### The task:
Each line from the one that contains "Shear modulus (GPa) | n/a | n/a | 93 | 105" through the end of the entries should be repeated exactly, with nothing added.
-- Dataset follows --
Ta4Cu3 (P6/mmm)

This crystal was modelled from Nb4Cu3 (P6/mmm) by replacing Nb by Ta.

How was it computed?
We optimised the atoms and lattice with plane-wave r2SCAN in our DFT code, keeping the symmetry. We then ran the hybrid HSE06 (our DFT code) on the result. For comparison we relaxed it with PBEsol (our DFT code) and the machine-learned potential PET-MAD-S 1.6.

Computing times, on virtual CPUs of a shared AMD EPYC server
Method | k-points | One run
r2SCAN (our DFT code) | 9×9×8 | 43 s on 1 CPU
r2SCAN (VASP) | 9×9×8 | not given
PBEsol (our DFT code) | 9×9×8 | 34 s on 1 CPU
LAK (VASP) | 9×9×8 | not given
TASK (VASP) | 9×9×8 | not given
HSE06 (our DFT code) | 7×7×7 | 36 s on 6 CPUs
PET-MAD-S 1.6 | n/a | under 1 s on 1 CPU
One run is the wall time to compute the 7-atom cell from scratch, at fixed geometry with those k-points, plus any analysis of its bands, orbitals and charges, which differs between methods.

HSE06 tends to make a metal's bands too wide and its moments too large, so a GGA is often nearer to measurement. The density of states is a broadened average over interpolated bands, and can be 20% or more from the value at the Fermi level itself.

Where are the atoms?
{"space_group": "P6/mmm (No. 191)", "abc_angstrom": [4.925, 4.925, 5.045], "angles": [90, 90, 120], "sites": [["Cu", "3g", 0, 0.5, 0.5], ["Ta", "2c", 0.3333, 0.6667, 0], ["Ta", "2e", 0, 0, 0.2426]]}

What does the calculation predict?
Property | r2SCAN | HSE06 | PBEsol | PET-MAD-S 1.6
Formation energy (eV/atom) | 0.025 | n/a | 0.023 | 0.020
Volume per atom (Å³) | 15.14 | n/a | 14.88 | 15.18
Bulk modulus (GPa) | n/a | n/a | 204 | 175
Density of states at E_F (states/eV per atom) | 0.74 | 0.52 | 0.78 | n/a
Shear modulus (GPa) | n/a | n/a | 93 | 105
Debye temperature from elasticity (K) | n/a | n/a | 342 | 362
Highest phonon at Γ (cm⁻¹) | n/a | n/a | 300 | 304

It has no band gap in r2SCAN, and the states at the Fermi level are mainly Ta d. It has none in HSE06 either.

What is known of its stability?
At 0 K, PBEsol finds an imaginary vibration in a supercell of 126 atoms, which may only come from too few k-points. In r2SCAN it is unstable against its elements.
-- Dataset concluded --
### Response to the exercise:
Shear modulus (GPa) | n/a | n/a | 93 | 105
Debye temperature from elasticity (K) | n/a | n/a | 342 | 362
Highest phonon at Γ (cm⁻¹) | n/a | n/a | 300 | 304

It has no band gap in r2SCAN, and the states at the Fermi level are mainly Ta d. It has none in HSE06 either.

What is known of its stability?
At 0 K, PBEsol finds an imaginary vibration in a supercell of 126 atoms, which may only come from too few k-points. In r2SCAN it is unstable against its elements.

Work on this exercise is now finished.